Because it was these two things I got the most readily from them it was the thing that I learned to judge all families against, all parents held to that standard. Since this was the base function of my relationship with them, then all parents must meet this standard first and never waiver. Wrong, petty, ridiculous. How can I hold anyone else's parents to the standards of my parents? Automatically a loosing battle....Still, try as I might to get through to them about it, I used the wrong means to communicate. And when they did not follow up on my suggestions the way I wanted them to, and left your health hanging in the balance, it was the perfect scapegoat for me to hang all my fears and insecurities upon.

Truth is, they love you like I haven't really seen parents love a child. You're a walking gift so it makes total sense. But despite all their human flaws and imperfections they love you totally and completely, enough to welcome anyone you deem worthy into their hearts as if it wasn't even a question. Remarkable people you three, flawed, lovely awesome people who even though you don't always get along and your bonds have ebbed and flowed over the years, you ALL commit yourselves to change to be closer together. Something else I cannot understand, because it is another one of my deep unanswered needs from my own family. There is not bridging together for long extended periods of time, just individuals working independently to heal and grow and hope it works out with holidays and birthday parties to seal the deal.

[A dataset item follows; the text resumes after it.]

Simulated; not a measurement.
{"formula": "CrPdAu6", "space_group": "P4/mmm", "property": "orbital make-up of the electronic states", "method": {"name": "r²SCAN, with Löwdin's projections of the states", "program": "our DFT code", "known_error": "In our tests on 61 crystals, our DFT code and VASP agreed within 0.05 eV on a centre and 1 point on a share nine times in ten, but another choice of orbitals often changes a share by 10 to 60% of itself, and typically moves a centre by 0.1 eV, or by 0.3 for an early metal's d and 0.7 for a metal's p."}, "notes": ["Our DFT code projects the states on free atoms' orbitals, made orthogonal by Löwdin's method, and our own script averages over energy, so counts and shares are approximate.", "A shell's centre is the mean energy of the middle 80% of its filled states, over all its element's atoms, and its marks are the means around their 10% and 90% points. Its count includes its share of the bonds, so a formally empty shell has one too.", "Energies are from the Fermi level, and states are counted down to −12 eV, or −17 for Cr 3d. A shell may have gaps between its marks, so its centre is a mean and needn't be a level. Weight in a distant band can pull a mark far out, and the centre too.", "Densities of states are of both spins, and are converged to about 5%, except beside narrow peaks and in dips. Those at the Fermi level are averaged over about 0.1 eV, so beside a steep edge they take in its tail.", "These states are calculated without spin–orbit coupling, which would split Au 5d.", "The remaining notes are on the crystal's structure and ground state.", "r²SCAN puts the magnetic metals Cr, Fe and Co too low in energy beside many of their compounds, so one that has been made can seem unstable, most of all where that element is among its competing phases.", "r²SCAN can give a metal moments that are too large, or that the real one lacks, and can choose the wrong order."], "caution": "Some of these results are doubtful; see the notes after them.", "structure": {"cell": {"a": 4.082, "c": 8.143}, "sites": [["Cr", "1a", 0, 0, 0], ["Pd", "1b", 0, 0, 0.5], ["Au", "1c", 0.5, 0.5, 0], ["Au", "1d", 0.5, 0.5, 0.5], ["Au", "4i", 0, 0.5, 0.2496]], "relaxed_in": "r²SCAN", "starting_structure": "a calculated one from the Alexandria database"}, "values": {"filled_shells": {"Cr 3d": {"electrons_per_atom": 4.9, "centre_eV": -1.57, "lower_mark_eV": -4.8, "upper_mark_eV": -0.6}, "Pd 4d": {"electrons_per_atom": 9.5, "centre_eV": -2.07, "lower_mark_eV": -4.9, "upper_mark_eV": -1.0}, "Au 5d": {"electrons_per_atom": 9.7, "centre_eV": -4.35, "lower_mark_eV": -6.2, "upper_mark_eV": -2.1}}, "states_at_the_fermi_level_per_eV_per_atom": 0.33, "mean_states_per_eV_per_atom_in_ranges_from_the_fermi_level": {"−1.5 to 0 eV": 1.01, "−0.3 to 0 eV": 0.4, "0 to 0.3 eV": 0.29, "0 to 1.5 eV": 0.31}, "shares_at_the_fermi_level_percent": {"Au 5d": 25, "Cr 3d": 13, "Pd 4d": 8, "the rest": 54}, "states_at_the_fermi_level_per_eV_per_atom_of_its_element": {"Cr 3d": 0.34, "Pd 4d": 0.2, "Au 5d": 0.11}}, "ground_state": {"method": "r²SCAN", "program": "our DFT code", "energy_above_hull_meV_per_atom": 14, "magnetic_order": "antiferromagnetic"}, "notes_on_the_results": {"notes": ["Within 1.5 eV of the Fermi level the density of states, per eV and atom and averaged over about 0.1 eV, is highest (2.17) at −1.35 eV. It stays above half of that from −1.63 to −1.02 eV, which reaches beyond those 1.5 eV. Within 1.5 eV of the Fermi level it is lowest (0.27) at +0.70 eV.", "The rest of the states lies in shells that aren't named, such as most elements' outer s, or in no orbital, as between the atoms. At the Fermi level it is so large that the named shells are a poor description. Most metals' empty p shells aren't projected on, so their neighbours' counts and shares take in part of that weight."]}, "run_times": {"this_property": ["Our DFT code, r²SCAN single point with density of states (16 atoms, 7×7×7 k-mesh, 12×12×12 k-mesh for the density of states, spin-polarised): 2.0 min on 16 vCPUs (AMD EPYC)."]}}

That is why leaving my family for the holidays is a huge deal for me, its the ONLY time I get to see my family act like anything resembling the family I would like it to be. Each year is a new chance to connect, grow, change, love, bridge, build, foster. But even this year, when we lost one of our own, we still tore at each other and picked. Disappointed is how I feel now, desolate, and so very sad. I am mourning not only my loss of you sweet girl, but of the family I could have had and was too pussy to committ to for fear of being hurt. The truth suprising as it may be for you after all my rigamaroll: I do love them, just the way I love my own family. How else in the world could the irritate and confound me and cause me to protect myself with meaningless measures if I didn't care so deeply??

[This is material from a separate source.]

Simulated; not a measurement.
{"formula": "Ra2Cd2P3", "space_group": "C2/m", "property": "orbital make-up of the electronic states", "method": {"name": "r²SCAN+rVV10, with Löwdin's projections of the states", "program": "our DFT code", "known_error": "In our tests on 61 crystals, our DFT code and VASP agreed within 0.05 eV on a centre and 1 point on a share nine times in ten, but another choice of orbitals often changes a share by 10 to 60% of itself, and typically moves a centre by 0.1 eV, or by 0.3 for an early metal's d and 0.7 for a metal's p."}, "notes": ["Our DFT code projects the states on free atoms' orbitals, made orthogonal by Löwdin's method, and our own script averages over energy, so counts and shares are approximate.", "A shell's centre is the mean energy of the middle 80% of its filled states, over all its element's atoms, and its marks are the means around their 10% and 90% points. Its count includes its share of the bonds, so a formally empty shell has one too.", "In our tests against measurement (in arXiv:1505.05245 and arXiv:2007.11150), r²SCAN put the d states of Zn and Cd 1.6 to 3.2 eV too high.", "Energies are from the valence-band top, and states are counted down to −17 eV. A shell may have gaps between its marks, so its centre is a mean and needn't be a level. Weight in a distant band can pull a mark far out, and the centre too.", "The shares of the highest filled and the lowest empty state are means over any states that are degenerate with them. Those within 0.3 eV can differ, since a flatter band nearby can outweigh that state.", "The empty d shell of Ra is projected on for the shares, and not for the counts.", "The d shell of Ra is wide enough to take in part of the neighbours' states, so its weight in the filled states can be too high.", "The values leave out spin–orbit coupling.", "The remaining notes are on the crystal's structure and ground state.", "Nearly all the compounds of Ra from which the hull is built are copies of like elements' compounds, so a missing competing phase is likelier than usual."], "caution": "Some of these results are doubtful; see the notes after them.", "values": {"filled_shells": {"Cd 4d": {"electrons_per_atom": 10.0, "centre_eV": -9.05, "lower_mark_eV": -9.6, "upper_mark_eV": -8.4}, "P 3p": {"electrons_per_atom": 4.7, "centre_eV": -2.37, "lower_mark_eV": -5.6, "upper_mark_eV": -0.9}}, "shares_within_0.3_eV_of_the_valence_band_top_percent": {"P 3p": 76, "Ra 6d": 18, "Cd 4d": 1, "the rest": 5}, "shares_within_0.3_eV_of_the_conduction_band_bottom_percent": {"Ra 6d": 32, "P 3p": 26, "Cd 4d": 1, "the rest": 41}, "shares_of_the_highest_filled_state_percent": {"P 3p": 84, "Ra 6d": 12, "Cd 4d": 1, "the rest": 3}, "shares_of_the_lowest_empty_state_percent": {"Ra 6d": 28, "P 3p": 20, "Cd 4d": 1, "the rest": 51}}, "structure": {"cell": {"a": 17.337, "b": 4.493, "c": 12.662, "beta": 126.8}, "sites": [["Ra", "4i", 0.1115, 0, 0.4555], ["Ra", "4i", 0.2276, 0, 0.8292], ["Cd", "4i", 0.0892, 0, 0.1475], ["Cd", "4i", 0.4607, 0, 0.1821], ["P", "4i", 0.1102, 0, 0.9566], ["P", "4i", 0.3539, 0, 0.7114], ["P", "4i", 0.4372, 0, 0.3911]], "relaxed_in": "r²SCAN+rVV10", "starting_structure": "a guess, made by putting other elements into another crystal's structure, with its cell estimated from like compounds, by learned potentials and a fit to DFT's volumes"}, "ground_state": {"method": "r²SCAN+rVV10", "program": "our DFT code", "energy_above_hull_meV_per_atom": 3, "magnetic_order": "none"}, "notes_on_the_results": {"notes": ["The rest of the states lies in shells that aren't named, such as most elements' outer s, or in no orbital, as between the atoms. At the conduction-band bottom it is so large that the named shells are a poor description. Most metals' empty p shells aren't projected on, so their neighbours' counts and shares take in part of that weight.", "The remaining notes are on the crystal's structure and ground state.", "In r²SCAN+rVV10, a gap as narrow as this crystal's is often half the real one, or less."]}, "run_times": {"this_property": ["Our DFT code, r²SCAN+rVV10 single point with density of states, 2 runs (14 atoms, 7×7×7 k-mesh, 13×13×13 k-mesh for the density of states): 4.0 to 4.9 min each on 16 vCPUs (Intel Xeon).", "Of these, the runs added for the analysis of the shells (methods run: r²SCAN+rVV10) used 78 vCPU-minutes.", "Of these, the runs added for the analysis of the band edges (methods run: r²SCAN+rVV10) used 65 vCPU-minutes.", "A calculation may also rest on runs that weren't added for it."]}}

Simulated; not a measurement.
{"formula": "SmBiO3", "space_group": "C2/m", "property": "refractive index and optical absorption", "method": {"name": "r²SCAN by independent particles, moved to HSE06's gap, without excitons, local fields, phonons or spin–orbit coupling", "program": "our DFT code", "known_error": "We have no test with 4f electrons held in the core, and in our tests on 54 other crystals with direct gaps over 1.2 eV, it missed the refractive index measured below the gap by 3% on average."}, "notes": ["If p, d or f levels of Bi form a band edge, spin–orbit coupling mixes them, which can shrink the spread between polarisations. The 4f electrons of Sm are held in the core, so every transition from or to them is missing, and the real crystal can absorb light below these onsets.", "The onsets share the error of HSE06's gap. In our tests on 56 compounds of Tl, Pb or Bi, HSE06 without spin–orbit coupling missed the measured gap by 0.5 eV on average, and was usually too wide.", "Coordinates of k are in the reciprocal axes of the conventional cell.", "The remaining notes are on the crystal's structure and ground state.", "Sm is calculated as trivalent, with its 4f electrons held in the core, so their moment and levels are left out. Its PAW file is pslibrary's, regenerated with an added f projector that was set by agreement with VASP.", "Sm's empty 4f level may really lie below the conduction band, and narrow the gap.", "The gap in r²SCAN is usually too narrow, unless a real 4f level lies inside it.", "With spin–orbit coupling a gap in r²SCAN is usually too narrow, so it needn't be nearer the real one than the gap without.", "The ground state's values with spin–orbit coupling are our DFT code's without it, plus the changes that VASP finds in r²SCAN, since our DFT code can't add it with our PAW files that hold 4f electrons in the core."], "caution": "Some of these results are doubtful; see the notes after them.", "values": {"refractive_index_at_long_wavelengths": 2.25, "electronic_permittivity": 5.04, "refractive_index_at_589_nm": 2.33, "refractive_index_at_589_nm_by_polarisation": {"nearly perpendicular to the bc plane": 2.28, "at 7° from c": 2.34, "along b": 2.35}, "birefringence_at_long_wavelengths": 0.058, "birefringence_at_589_nm": 0.069, "abbe_number": 21, "onset_of_direct_absorption_at_1_per_μm_eV": 3.6, "onset_above_band_gap_eV": 0.19, "onset_of_direct_absorption_at_10_per_μm_eV": 4.49, "direct_absorption_at_589_nm_per_μm": 0, "efficiency_of_an_ideal_solar_cell_0.5_μm_thick_by_direct_absorption_percent": 0.8}, "structure": {"cell": {"a": 13.699, "b": 3.762, "c": 6.808, "beta": 118.29}, "sites": [["Sm", "4i", 0.1332, 0, 0.4679], ["Bi", "4i", 0.3817, 0, 0.0469], ["O", "4i", 0.0728, 0, 0.7436], ["O", "4i", 0.2614, 0, 0.3293], ["O", "4i", 0.4382, 0, 0.7844]], "relaxed_in": "r²SCAN", "starting_structure": "a calculated one from the Alexandria database"}, "ground_state": {"method": "r²SCAN", "program": "our DFT code", "energy_above_hull_meV_per_atom": 0, "magnetic_order_without_4f_moments": "none"}, "notes_on_the_results": {"notes": ["Every transition is moved up by 0.72 eV, which makes the least direct gap 3.60 eV, as in HSE06. The band gap in HSE06 is 3.41 eV, and without phonons nothing is absorbed between the two.", "The transition across r²SCAN's least direct gap, at the zone-boundary point k = (0, 0, 0.5), is allowed: its Kane energy 2|p|²/m is 1.40 eV, as a mean over polarisations.", "Some polarisation reaches 1 per μm at 3.60 eV, and at 4.04 eV all of them do, a spread of 0.45 eV. The first polarisation lies at 14° from c and the last at 13° from a, 89° apart.", "Up to 11 eV, the mean ε₂, smoothed by 0.1 eV, has peaks of 6.2 at 5.7 eV and 7.4 at 6.7 eV.", "Spin–orbit coupling, which is left out, narrows the least direct gap by an estimated 0.25 eV, and may move the onsets by as much.", "The remaining notes are on the crystal's structure and ground state.", "The ground state's band edges weren't searched for again with spin–orbit coupling, so its gap with that may be too wide."]}, "run_times": {"this_property": ["Our DFT code, HSE06 single point with band energies (10 atoms, 72 k-points, bands at 4 k-points): 2.0 min on 16 vCPUs (Intel Xeon).", "Our DFT code, r²SCAN single point with independent-particle optics (10 atoms, 120 k-points, 60-point k-mesh for the optics, 87 bands, k·p interpolation between the k-points): 35 s on 4 vCPUs (Intel Xeon).", "Our DFT code, r²SCAN single point with independent-particle optics (10 atoms, 120 k-points, 1 k-point for the optics, 27 empty bands): 22 s on 4 vCPUs (Intel Xeon).", "Together these used 36 vCPU-minutes."]}}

I keep wanting to reach out more to the two of them, not to get to you, but to let them know how much they rock. Their drive to improve, even if it's "slow" compared to my hyper-charged sense of urgency, dosen't make them villians. It makes them people. Just like me, I struggle to understand, embrace, and adopt change overnight. I don't know why I expected them to be any different. And, they don't have ot be perfect. They can just be them and I can accept that they provide me with certain things and not others. It's too bad I couldn't see this before but my own selfish pride and my deepest insecurities and hopes and dreams were caught up in the balance.

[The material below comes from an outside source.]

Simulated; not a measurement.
{"formula": "Ba3ThSe7", "space_group": "Imm2", "property": "the gap in a hybrid that is tuned to an exact condition in this crystal", "method": {"name": "an optimally tuned hybrid, starting from the crystal as relaxed in r²SCAN+rVV10", "program": "Our DFT code; Quantum ESPRESSO 7.5 and the patched development version 8.0dev_s227 for the tuning; Wannier90 4.0.3", "run_in": "an optimally tuned hybrid with spin–orbit coupling", "in_general": "It is a PBE-based variant of Wing et al.'s hybrid (arXiv:2012.03278). Exact exchange has a share 1/ε∞ at long range. At short range it is tuned until removing an electron from a valence Wannier function costs its level's depth. Elements beyond Ni bring spin–orbit coupling. On 16 simple solids' measured cells, ours missed measured gaps by 0.13 eV on average, 0.4 at worst, allowing for omitted zero-point motion. Quantum ESPRESSO gives the energies, Wannier90 the function, pydefect the images' term and our DFT code the bands. Our own scripts find the share and the function's level and spread, and take spin–orbit coupling and off-mesh edges from a simpler hybrid.", "caveats": ["With r²SCAN's permittivity in place of a hybrid's, this version's gaps lay 0.1 eV under the published method's on average in 16 solids, and 0.3 eV under at most."]}, "notes": ["The share at short range was tuned on a Wannier function of the topmost isolated valence bands (19 per formula unit), the one whose mean level was highest in a first trial. Its centre is at Se, and its spread is 2.83 Å²."], "caution": "Some of these results are doubtful; see the notes after them.", "values": {"band_gap_by_the_optimally_tuned_hybrid_in_eV": 2.29, "excess_of_the_least_direct_gap_over_the_band_gap_by_the_optimally_tuned_hybrid_in_eV": 0.03, "tuned_share_of_exact_exchange_at_short_range_in_%": 35.9, "spread_of_the_Wannier_function_that_it's_tuned_on_in_Å²": 2.83}, "structure": {"cell": {"a": 5.825, "b": 12.484, "c": 9.534}, "sites": [["Ba", "2a", 0, 0, 0], ["Ba", "4d", 0, 0.2605, 0.2917], ["Th", "2b", 0, 0.5, 0.9072], ["Se", "2a", 0, 0, 0.3493], ["Se", "4c", 0.2955, 0, 0.699], ["Se", "4d", 0, 0.2664, 0.9479], ["Se", "4d", 0, 0.4046, 0.6113]], "relaxed_in": "r²SCAN+rVV10", "starting_structure": "a calculated one from the Materials Project"}, "notes_on_the_results": {"notes": ["The crystal as relaxed in r²SCAN+rVV10 was calculated, with no atom moved, in a hybrid based on PBE whose share of exact exchange changes smoothly with the distance between electrons, from one value to another, and is half-way at 1.3 Å. That distance, set by a range parameter of 0.2 per bohr, is held fixed. Quantum ESPRESSO and Wannier90 tuned the share, and our DFT code gave the bands. For Th the tuning used an in-house norm-conserving pseudopotential, which we checked against VASP.", "At long range the share is 16.9%, the inverse of the electronic permittivity, which by perturbation theory in r²SCAN is 5.92, the mean of the principal values 5.83, 5.83 and 6.11.", "In exact theory, taking an electron out of the highest filled level costs just that level's depth. A solid's bands are too spread out to show whether a hybrid obeys this, so it is asked of the function. In a cell of 33 atoms, with 0.34 eV added for the hole's periodic images, taking the electron out cost 0.14 eV more than the depth at a share of 27%, and 0.01 eV more than the depth at a share of 35%. A straight line through those gives the tuned share, 35.9%. An error of a tenth in the images' term would move that by 2.1 points.", "Band gap in the tuned hybrid, with spin–orbit coupling: 2.29 eV, indirect, from a point near k = (0.56, 0, 0) to the zone-boundary point k = (0.5, 0.5, 0). At their nearest, the two edges' k-points lie 0.26 Å⁻¹ apart. The least direct gap is 2.33 eV, at a point near k = (0.5, 0, 0). Without the coupling the band gap is 2.36 eV. The change that the coupling makes was found on a coarser k-mesh. Here k is in the reciprocal axes of the conventional cell.", "This crystal may have f levels at a band edge. None of the solids behind this hybrid's stated error does, so its error here may be larger."]}, "run_times": {"this_calculation": ["Our DFT code, r²SCAN DFPT permittivity and Born charges with their ground state (11 atoms, 72 k-points, further k-points of its own for the field's response): 35 s on 16 vCPUs (AMD EPYC).", "pydefect, image-charge correction: 2 s on 4 vCPUs (AMD EPYC).", "Our DFT code, PBE-based global hybrid single point with band energies, 2 runs (11 atoms): 60 s (16 k-points, bands at 5 k-points) and 3.9 min (45 k-points, bands at 8 k-points) on 16 vCPUs (AMD EPYC).", "Our DFT code, range-separated hybrid single point, 2 runs (11 atoms): 29 s (16 k-points) and 1.8 min (45 k-points) on 16 vCPUs (AMD EPYC).", "Our DFT code, r²SCAN+SOC single point with band energies (11 atoms, 24 k-points, with a search for the band edges over many further k-points): 35 s on 16 vCPUs (AMD EPYC).", "Our DFT code, PBE-based global hybrid+SOC single point with band energies (11 atoms, 16 k-points, bands at 2 k-points): 4.7 min on 32 vCPUs (AMD EPYC)."]}}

There was one more lesson that dawned on me today becuase of all this....I should not sacrafice the things I want and need because I am not getting them from exactly where i want them. Better that they come ot be at all than not. Now that I learned that lesson from them, I will honor it by not squandering human connections like the one they tried time and again to foster wtih me should i be lucky enought to recieve it. Amazing isn't it? The difference a little viewpoint change can give you? I'm sorry to say, I'm kind of looking forward to this....it's gonna hurt like hell but then again, combusting and rising from the ashes in a triumphant moment of rebirth is never truly all that comforatble I suppose. Lord knows I 've done it enough times to know. But honestly, I'm writing this with a smile on my face and in my heart, because no matter what happens to me, I know you three have each other and that is enough to help me get to sleep each night for a very, very long time.